March 17, 2008
Sherman S. Smith -Christian money management
Among some advisers there is a desire to be peculiar for peculiar’s sake. This is not overwhelming, but it’s one end of a spectrum. It’s easy to start a cult…and on a milder level, this shows up as gimmicks and strange techniques which are trumpeted as being the only legitimate way to do things.
Some people feel that in order to be identified as Christians, they need to withdraw from all sorts of innocent secular practices. And the problem is, people with this kind of motive don’t listen to criticism. It is associated with a tendency to claim God’s endorsement for one’s own opinions about economic matters – which, I think, constitutes taking God’s name in vain. Some Christian financial books and web sites are peppered with references to Bible verses that are only marginally relevant, the implication being that if something is tied to the Bible, it has to be right.

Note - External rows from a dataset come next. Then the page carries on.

| Formula | Space group | Case | Theory | Work function Φ [eV] |
|---|---|---|---|---|
| NbW₅ | Cmmm | (1 3 3) slab | r²SCAN+rVV10 | 4.3 |
| BaPd2InSn | P4/nmm | (103) surface | DFT (r2SCAN) | 3.4 |
| Ta₄GeB | P4/mcc | (2 1 1) slab | DFT (r2SCAN) | 4.4 |
| Sc4TiN5 | I4/m | (001) surface | DFT (r2SCAN) | 2.5 |
| CdIn₅O₈ | F4̄3m | (1 0 0) slab | DFT (r2SCAN) | 4.0 |
| α-ZrSi | Pnma | (211) surface | DFT (r2SCAN) | 3.7 |
| CePdIn₄ | Cmcm | (1 1 0) slab | DFT (r2SCAN) | 3.6 |
| Sc₂GaC MAX phase | - | (101̄0) slab | DFT (r2SCAN) | 2.8 |
| SrAlSi | P-6m2 | (11-22) surface | DFT-PBEsol | 3.6 |
| In₃Si₂₃ | Pm3̄n | (1 1 1) slab | DFT (r2SCAN) | 4.3 |
| Zr₅GaSb₃ | P6₃/mcm | (213̄0) slab | DFT (r2SCAN) | 3.9 |
| Ho5CuS4 | I4/m | (110) surface | DFT (r2SCAN) | 2.8 |
| Ba₃Cd₂Bi₂Sb₂ | C2/m | (0 0 1) slab | r²SCAN+rVV10 | 3.4 |
| GdAu | Cmcm | (1 1 1) slab | DFT (r2SCAN) | 3.3 |
| Sb₁₀Te₃ | R3̄m | (0001) slab | r²SCAN+D4 | 4.2 |
| HoRh₂Ge₂ | I4/mmm | (1 0 3) slab | DFT (r2SCAN) | 4.4 |
| Ti₂ZnAl | P4/mmm | (2 0 3) slab | DFT (r2SCAN) | 4.2 |
| CsCl-type ScMg | - | (1 1 0) slab | DFT (r2SCAN) | 3.9 |
| In₂Sn | C2/m | (0 0 1) slab | r²SCAN+rVV10 | 4.2 |
| La3Sb2S | P-3m1 | (01-12) surface | r²SCAN+rVV10 | 3.2 |
| Ca2AgSi3 | Fmmm | (110) surface | DFT (r2SCAN) | 3.5 |
| Tb6Ni2Hg | Immm | (101) surface, no spin | DFT (r2SCAN) | 3.4 |
| NdPd₃Se₄ | Pm3̄n | (2 1 1) slab | DFT (r2SCAN) | 4.9 |
| Hg₄In₅Te | C2/m | (1 1 3) slab | r²SCAN+rVV10 | 4.0 |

r2SCAN run on Ir4Rh (space group C2/m), Ag substituting for Rh, 1 in 6 finished: lattice constant a = 8.594 Å, lattice constant b = 3.842 Å, lattice constant c = 6.078 Å, mean distance from the doped site to its 12 nearest neighbours = 2.755 Å, change in volume per atom = 0.672 %
r2SCAN run on KNOF2 (space group Pnma), (100) surface, 13.8 Å film finished: ionization potential = 7.2 eV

First-principles data

| formula | method | remark | result |
|---|---|---|---|
| GeSn (Sn fraction 0.125)/GeSn (Sn fraction 0.09375) interface, pseudomorphic on Si$_{0.5}$Ge$_{0.5}$(001) | HSE06 with spin–orbit coupling | - | electron barrier from the first layer into the second 0.0374 eV; hole barrier from the first layer into the second 0.0539 eV; calculated second layer's gap 0.385 eV |
| MgS/Zn$_{0.625}$Cd$_{0.375}$S$_{0.625}$Se$_{0.375}$ interface, pseudomorphic on Zn$_{0.875}$Mg$_{0.125}$Se(110) | HSE06 with spin–orbit coupling | - | electron barrier from the first layer into the second -0.970 eV; hole barrier from the first layer into the second -1.22 eV; calculated first layer's gap 4.47 eV; calculated second layer's gap 2.28 eV |
| KTaO$_3$/PbHf$_{0.5}$Ge$_{0.5}$O$_3$ interface, pseudomorphic on PrScO$_3$(001) | a dielectric-dependent hybrid with spin–orbit coupling | this method failed a lab check: barrier for electrons | electron barrier from the first layer into the second 0.328 eV |
| In$_{0.125}$Ga$_{0.875}$As$_{0.5625}$P$_{0.4375}$/AlGaAs (Al fraction 0.8125) interface, pseudomorphic on AlAs$_{0.9375}$P$_{0.0625}$(001) | HSE06 with spin–orbit coupling | - | electron barrier from the first layer into the second 0.105 eV; hole barrier from the first layer into the second 0.311 eV; calculated first layer's gap 1.56 eV; calculated second layer's gap 1.97 eV |
| GaAs/In$_{0.1875}$Al$_{0.0625}$Ga$_{0.75}$As$_{0.625}$P$_{0.375}$ interface, pseudomorphic on GaAs(001) | HSE06 with spin–orbit coupling | - | electron barrier from the first layer into the second 0.0763 eV; hole barrier from the first layer into the second 0.179 eV; calculated first layer's gap 1.30 eV; calculated second layer's gap 1.56 eV |
| AlAsSb (Sb fraction 0.3125)/AlAs interface, pseudomorphic on AlAs$_{0.6875}$Sb$_{0.3125}$(001) | HSE06 with spin–orbit coupling | - | electron barrier from the first layer into the second -0.192 eV; hole barrier from the first layer into the second 0.334 eV; calculated first layer's gap 1.60 eV; calculated second layer's gap 1.74 eV |
| KTaO3/AgTaO3 on SrTi0.75Ge0.25O3(001) | a dielectric-dependent hybrid with spin–orbit coupling | this method failed a lab check: barrier for electrons | electron barrier from the first layer into the second 0.219 eV |
| LaAl0.25Sc0.75O3/SrHf0.5Ge0.5O3 on KTaO3(001) | a dielectric-dependent hybrid with spin–orbit coupling | this method failed a lab check: barrier for electrons | electron barrier from the first layer into the second 0.252 eV |
| In$_{0.375}$Al$_{0.625}$As$_{0.9375}$P$_{0.0625}$/In$_{0.6875}$Al$_{0.3125}$As$_{0.3125}$P$_{0.6875}$ interface, pseudomorphic on InP(110) | HSE06 with spin–orbit coupling | - | electron barrier from the first layer into the second -0.158 eV; hole barrier from the first layer into the second 0.111 eV; calculated first layer's gap 1.58 eV; calculated second layer's gap 1.53 eV |
| In0.6875Ga0.3125As0.5625Sb0.4375/Al0.1875Ga0.8125Sb on InP0.5Sb0.5(001) | HSE06 with spin–orbit coupling | - | electron barrier from the first layer into the second 0.690 eV; hole barrier from the first layer into the second -0.159 eV; calculated first layer's gap 0.0742 eV; calculated second layer's gap 0.606 eV |
| Ge/In0.0625Al0.8125Ga0.125As0.1875P0.8125 on Ge(110) | HSE06 with spin–orbit coupling | this method failed a lab check: barrier for electrons | electron barrier from the first layer into the second -0.0428 eV |
| MgS/ZnS on Zn0.4375Mg0.5625S(110) | HSE06 with spin–orbit coupling | - | electron barrier from the first layer into the second -0.589 eV; hole barrier from the first layer into the second -0.904 eV; calculated first layer's gap 4.51 eV; calculated second layer's gap 3.01 eV |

It is also associated with quackery and conspiracy theories. After writing numerous Christian money management books, Larry Burkett wrote a novel, The Illuminati, which he presented as fiction, but many readers took large parts of it to be non-fiction (somewhat like Dan Brown’s The Da Vinci Code). The Illuminati are supposedly a secret society that controls the economy. (Several secret societies over the years, and many fictional ones, have used the name Illuminati, but there is no evidence that they are powerful or that any of them have lasted very long.) Another common villain of conspiracy theories is the Trilateral Commission, which is a real organization, but not secret. Some of these conspiracy theories are reviewed and refuted in Exploding the Doomsday Money Myths, by Sherman S. Smith, published in the early 1990s.